▶ Your objective: List every id variable for which the message about confusing merge results gives a range in parentheses, together with that range.

(Beginning of Given passage)

Date: Sat, 26 Apr 2003 08:40:36 -0400
Reply-To: "Richard A. DeVenezia" <radevenz@IX.NETCOM.COM>
Sender: "SAS(r) Discussion" <SAS-L@LISTSERV.UGA.EDU>
From: "Richard A. DeVenezia" <radevenz@IX.NETCOM.COM>
Subject: Re: Confusing results from a simple merge
Curt:
The confusing results are due to the repeated by groups and 'special logic'
coincendence.
There are 100 by-groups (id1=1..20 id2=1..5)
In table A, each by-group has 7 observations (id3=1..7)
In table B, each by-gruop has 4 observations (id4=1..4)
When you merge dy id1 id2, the first 4 observations of each tables by group
are lined up.
During the first 4 observations of each by group id3 ^= 5 is met, and thus
b2 is set to missing.
After the 4th observation from table A all values from table B are
effectively 'locked' until explicitly assigned or the next by group starts.

(End of Given passage)
(Beginning of Provided material)

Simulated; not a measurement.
{"formula": "CsAg2CuS2", "space_group": "C2/m", "property": "band gap", "method": {"name": "HSE06, without phonons or spin–orbit coupling, but for the values that name the coupling", "program": "dft", "known_error": "In our tests on 80 compounds of Cu or Ag, HSE06 missed the measured gap by 0.35 eV on average, and was usually too narrow."}, "notes": ["HSE06's band edges were sought on its k-mesh, at points where the ground state's bands lie at or near their edges, and where its own levels pointed to a narrower gap. So a place that symmetry doesn't fix is usually taken from those bands, and is only rough.", "Coordinates of k are in the reciprocal axes of the conventional cell."], "structure": {"cell": {"a": 9.531, "b": 5.839, "c": 6.102, "beta": 91.91}, "sites": [["Cs", "2a", 0, 0, 0], ["Ag", "4f", 0.25, 0.25, 0.5], ["Cu", "2d", 0, 0.5, 0.5], ["S", "4i", 0.3477, 0, 0.234]], "relaxed_in": "r²SCAN+rVV10", "starting_structure": "a calculated one from the Open Quantum Materials Database"}, "values": {"band_gap_eV": 2.64, "gap_type": "indirect", "valence_top_at": "zone-boundary point k = (0, 0, 0.5)", "conduction_bottom_at": "zone-boundary point k = (1, 0, 0)", "least_direct_gap_eV": 3.16, "least_direct_gap_at": "near k = (0, 0, 0.25)", "band_gap_with_spin_orbit_eV": 2.63}, "ground_state": {"method": "r²SCAN+rVV10", "program": "dft", "energy_above_hull_meV_per_atom": 30, "band_gap_eV": 1.88, "magnetic_order": "none"}, "notes_on_the_results": {"notes": ["The gap with spin–orbit coupling is HSE06's, less the 0.01 eV that the coupling takes from the gap in r²SCAN on this structure."]}, "run_times": {"this_property": ["HSE06 single point with band energies (6 atoms, 4×4×4 k-mesh, bands at 1 k-point): 12 s on 16 vCPUs (Intel Xeon).", "r²SCAN single point, 2 runs (6 atoms): 6 s (60 k-points) and 23 s (245 k-points) on 4 vCPUs.", "r²SCAN single point with band energies, 3 runs (6 atoms, 60 k-points): from 6 s (bands at 30 k-points) to 11 s (bands at 10 k-points) on 4 vCPUs (Intel Xeon), summing to 27 s.", "r²SCAN+SOC single point with band energies (6 atoms, 60 k-points, with a search for the band edges over many further k-points): 11 s on 16 vCPUs (Intel Xeon).", "Together these used 9.9 vCPU-minutes.", "Of these, the runs added for a study of the band edges with spin–orbit coupling (methods run: r²SCAN, r²SCAN+SOC) used 6.7 vCPU-minutes.", "A calculation may also rest on runs that weren't added for it."]}}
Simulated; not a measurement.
{"formula": "Rb2KLaBr6", "space_group": "P2_1/c", "property": "spin–orbit splittings at the band edges", "method": {"name": "r²SCAN with spin–orbit coupling", "program": "dft", "known_error": "In our tests on 11 semiconductors with no atom heavier than tellurium, r²SCAN's split-off energies were typically 5% under the measured ones (in Carrier and Wei, arXiv:cond-mat/0403409), while its gaps are usually too narrow, and its spin splittings have had only one test against measurement (Sakano et al., arXiv:1205.3005)."}, "notes": ["The bands, and so the gap, were made self-consistent with spin–orbit coupling, with no atom moved.", "The crystal has an inversion, which with time reversal keeps every level twofold, so no band's spins are split.", "Coordinates of k are in the reciprocal axes of the conventional cell.", "The remaining notes are on the crystal's structure and ground state.", "The gap of a halide in r²SCAN+rVV10 is typically 25 to 35% too narrow, by our tests."], "structure": {"cell": {"a": 7.799, "b": 8.61, "c": 13.576, "beta": 122.87}, "sites": [["Rb", "4e", 0.2098, 0.0891, 0.747], ["K", "2a", 0, 0, 0], ["La", "2d", 0.5, 0, 0.5], ["Br", "4e", 0.136, 0.1767, 0.4452], ["Br", "4e", 0.2672, 0.7076, 0.4339], ["Br", "4e", 0.3869, 0.0457, 0.2582]], "relaxed_in": "r²SCAN+rVV10", "starting_structure": "a calculated one from the Alexandria database"}, "values": {"r²SCAN_gap_without_the_coupling_eV": 4.65, "r²SCAN_gap_with_the_coupling_eV": 4.49, "valence_top_at": "Γ", "conduction_bottom_at": "zone-boundary point k = (0.5, 0, 0)", "valence_spin_splitting_meV": 0, "valence_spin_splitting_coefficient_α_eV_Å": 0, "conduction_spin_splitting_meV": 0, "conduction_spin_splitting_coefficient_α_eV_Å": 0}, "ground_state": {"method": "r²SCAN+rVV10", "program": "dft", "energy_above_hull_meV_per_atom": 43, "magnetic_order": "none"}, "notes_on_the_results": {"notes": ["Without the coupling, neither edge is a threefold level that lies clear of the other bands, so no split-off energy is given."]}, "run_times": {"this_property": ["r²SCAN single point (20 atoms, 12 k-points): 18 s on 4 vCPUs (Intel Xeon).", "r²SCAN single point (20 atoms, 60 k-points): 9 s on 16 vCPUs (AMD EPYC).", "r²SCAN single point with band energies, 2 runs (20 atoms, 12 k-points): 13 s (bands at 57 k-points) and 17 s (bands at 52 k-points) on 16 vCPUs (AMD EPYC).", "r²SCAN+SOC single point with band energies (20 atoms, 12 k-points, with a search for the band edges over many further k-points): 24 s on 16 vCPUs (AMD EPYC).", "Together these used 18 vCPU-minutes."]}}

(End of Provided material)

▶ Solution to this task:
- id1: 1..20
- id2: 1..5
- id3: 1..7
- id4: 1..4